◆ **ACTION ITEM**: List everything that appears in parentheses in the text about building a working dog's confidence, in order of appearance.

◆ **READING TEXT**:
↓

It's been a long time since I've trained a working dog, so I'm sure others are going to have some better suggestions than I will, but I'd be looking for small ways help her increase her confidence without putting too much pressure on her to be right or to do more than she's comfortable doing for a while. And be sure to let her know when you're pleased with her.

 

In my admittedly limited experience, I found that doing chores did a lot to help my dogs gain confidence. We had a job to do and weren't always worried about finesse. If something went wrong we just started over and tried again because I needed to get done and get to work or get home to start supper.

 

One of my dogs would seem to go into a meltdown when I tried to teach her new things, but if I didn't put too much pressure on her and let her sleep on it (and finish up the session with some work she already knew) she'd come back the next time and know how to do it. Some dogs do seem to benefit from knowing when work's real vs. when it's theoretical, as in training, and if I had a little more time I'd work some training into the chores, which really made a difference for her.

 

Another dog was often overly excited on sheep and could become a hot mess when he didn't understand what was wanted of him. Oddly he was much calmer with chickens so I'd train new things in the back yard on chickens and when he got to the sheep he knew what was expected and could work with confidence and self-control.

 

So if you can identify the little successes and dovetail them with the things she's less confident about, it just might help.

 

It sounds like you may not have your own livestock be able to use doing chores to your advantage. If this is the case, is there any way you might be able to help the trainer with chores once in a while?

 

I'm glad to hear you recognize what you're doing to increase her anxiety and that you're working to temper it. That's a huge step in the right direction. Is it possible that your expectations are just too much for her right now? Sometimes we have to recognize that we have to do things at the dog's pace and not the one we'd like it to be.

 

And, as I said in my original reply, maybe she was just having a bad day. (Hope that's all it was.) Sometimes that happens and the best thing to do is just acknowledge it, knock off for the day and try again later. That can be hard to swallow if you're paying for time with the trainer and you want to get your money's worth, but it won't be money well spent if things go sour and she decides she doesn't want to work at all. Obviously it's more complicated if she continues to do it, but so far it's just been this once(?), and you don't want to give her any reason to associate whatever's making her uncomfortable with the the whole idea of working.

↑

◆ **THE DATA**:
↓

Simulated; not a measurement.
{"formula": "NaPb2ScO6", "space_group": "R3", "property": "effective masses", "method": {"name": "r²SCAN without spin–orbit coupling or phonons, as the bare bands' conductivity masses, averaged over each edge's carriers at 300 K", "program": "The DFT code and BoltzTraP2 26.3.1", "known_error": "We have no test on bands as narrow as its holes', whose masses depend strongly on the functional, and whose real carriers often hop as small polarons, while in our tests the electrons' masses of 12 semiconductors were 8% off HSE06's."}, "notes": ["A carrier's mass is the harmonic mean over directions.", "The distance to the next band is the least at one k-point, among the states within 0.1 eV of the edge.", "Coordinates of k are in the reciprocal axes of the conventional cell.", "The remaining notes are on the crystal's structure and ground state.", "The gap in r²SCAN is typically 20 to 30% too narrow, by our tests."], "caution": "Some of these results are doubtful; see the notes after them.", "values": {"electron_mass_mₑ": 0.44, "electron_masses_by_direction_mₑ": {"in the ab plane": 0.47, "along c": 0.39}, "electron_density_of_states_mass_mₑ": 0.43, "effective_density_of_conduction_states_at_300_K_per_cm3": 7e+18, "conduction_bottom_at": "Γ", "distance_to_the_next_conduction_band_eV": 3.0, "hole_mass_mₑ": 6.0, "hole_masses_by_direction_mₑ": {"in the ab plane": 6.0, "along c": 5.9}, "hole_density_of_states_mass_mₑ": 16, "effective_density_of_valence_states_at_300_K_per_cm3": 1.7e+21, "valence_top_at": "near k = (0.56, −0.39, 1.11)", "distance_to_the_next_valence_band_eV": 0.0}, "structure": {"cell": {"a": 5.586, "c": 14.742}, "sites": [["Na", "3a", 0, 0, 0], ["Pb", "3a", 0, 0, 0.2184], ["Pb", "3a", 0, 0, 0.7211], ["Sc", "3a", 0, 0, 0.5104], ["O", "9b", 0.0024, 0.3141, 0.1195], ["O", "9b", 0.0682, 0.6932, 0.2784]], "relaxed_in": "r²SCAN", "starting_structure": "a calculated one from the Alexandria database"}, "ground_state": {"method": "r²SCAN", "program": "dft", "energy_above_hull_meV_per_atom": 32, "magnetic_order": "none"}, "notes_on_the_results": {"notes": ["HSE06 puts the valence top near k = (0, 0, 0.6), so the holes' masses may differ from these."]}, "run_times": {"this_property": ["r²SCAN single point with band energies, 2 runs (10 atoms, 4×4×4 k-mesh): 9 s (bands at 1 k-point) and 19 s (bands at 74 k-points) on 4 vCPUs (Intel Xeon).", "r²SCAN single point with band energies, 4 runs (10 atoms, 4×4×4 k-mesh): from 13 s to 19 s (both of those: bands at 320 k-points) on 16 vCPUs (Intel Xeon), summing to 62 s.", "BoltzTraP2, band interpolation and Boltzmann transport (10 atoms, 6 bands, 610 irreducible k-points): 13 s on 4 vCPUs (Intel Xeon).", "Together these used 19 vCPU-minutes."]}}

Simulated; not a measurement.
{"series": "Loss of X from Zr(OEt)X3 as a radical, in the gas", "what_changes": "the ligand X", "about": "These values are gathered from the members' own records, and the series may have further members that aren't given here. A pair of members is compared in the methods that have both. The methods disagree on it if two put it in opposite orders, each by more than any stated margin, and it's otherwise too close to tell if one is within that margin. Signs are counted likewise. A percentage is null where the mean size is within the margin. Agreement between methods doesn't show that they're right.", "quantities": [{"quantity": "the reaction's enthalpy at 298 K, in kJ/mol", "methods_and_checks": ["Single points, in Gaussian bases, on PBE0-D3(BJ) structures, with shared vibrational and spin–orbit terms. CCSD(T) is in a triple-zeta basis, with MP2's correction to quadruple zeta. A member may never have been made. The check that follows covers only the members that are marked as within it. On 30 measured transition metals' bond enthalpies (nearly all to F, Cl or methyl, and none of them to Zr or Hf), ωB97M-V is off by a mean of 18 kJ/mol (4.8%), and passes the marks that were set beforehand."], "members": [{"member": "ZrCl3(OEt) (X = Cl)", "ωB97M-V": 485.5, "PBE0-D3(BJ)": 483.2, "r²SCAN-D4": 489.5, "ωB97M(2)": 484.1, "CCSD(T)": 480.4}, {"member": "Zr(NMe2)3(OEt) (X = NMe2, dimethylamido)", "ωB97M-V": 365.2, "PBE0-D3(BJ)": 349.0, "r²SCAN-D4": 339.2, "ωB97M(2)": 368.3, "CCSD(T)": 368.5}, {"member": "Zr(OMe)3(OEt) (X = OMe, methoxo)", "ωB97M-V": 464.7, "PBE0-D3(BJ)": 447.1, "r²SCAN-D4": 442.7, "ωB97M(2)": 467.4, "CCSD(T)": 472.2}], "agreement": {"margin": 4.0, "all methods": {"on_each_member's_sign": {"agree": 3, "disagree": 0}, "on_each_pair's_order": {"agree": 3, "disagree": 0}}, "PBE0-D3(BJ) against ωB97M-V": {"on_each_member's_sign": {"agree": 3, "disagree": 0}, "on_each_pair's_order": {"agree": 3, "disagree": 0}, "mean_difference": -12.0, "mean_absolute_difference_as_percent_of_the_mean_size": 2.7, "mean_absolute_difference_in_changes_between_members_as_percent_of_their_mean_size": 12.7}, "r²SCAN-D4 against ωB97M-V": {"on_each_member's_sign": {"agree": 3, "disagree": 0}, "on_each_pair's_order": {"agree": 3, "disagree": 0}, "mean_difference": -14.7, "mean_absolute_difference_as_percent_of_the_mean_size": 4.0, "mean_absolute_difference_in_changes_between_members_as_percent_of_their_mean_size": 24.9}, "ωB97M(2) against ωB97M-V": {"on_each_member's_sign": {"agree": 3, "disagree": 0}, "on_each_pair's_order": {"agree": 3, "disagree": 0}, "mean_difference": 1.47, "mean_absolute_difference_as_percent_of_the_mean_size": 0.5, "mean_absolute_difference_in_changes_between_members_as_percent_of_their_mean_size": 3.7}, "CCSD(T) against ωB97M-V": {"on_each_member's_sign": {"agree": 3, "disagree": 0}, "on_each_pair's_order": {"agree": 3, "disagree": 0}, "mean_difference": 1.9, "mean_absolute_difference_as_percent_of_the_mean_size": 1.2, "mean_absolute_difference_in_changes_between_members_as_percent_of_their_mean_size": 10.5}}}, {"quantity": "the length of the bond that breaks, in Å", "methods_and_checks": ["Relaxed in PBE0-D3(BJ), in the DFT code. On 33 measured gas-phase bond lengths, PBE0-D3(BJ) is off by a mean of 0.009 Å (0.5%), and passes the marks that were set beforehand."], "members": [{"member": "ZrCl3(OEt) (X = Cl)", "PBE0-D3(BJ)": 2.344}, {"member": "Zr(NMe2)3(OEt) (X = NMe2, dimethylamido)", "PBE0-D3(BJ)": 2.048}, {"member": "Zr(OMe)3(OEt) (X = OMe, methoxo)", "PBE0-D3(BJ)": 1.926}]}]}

↑

◆ **ANSWER FOR THE TASK**:
- (and finish up the session with some work she already knew)
- (Hope that's all it was.)
- (?)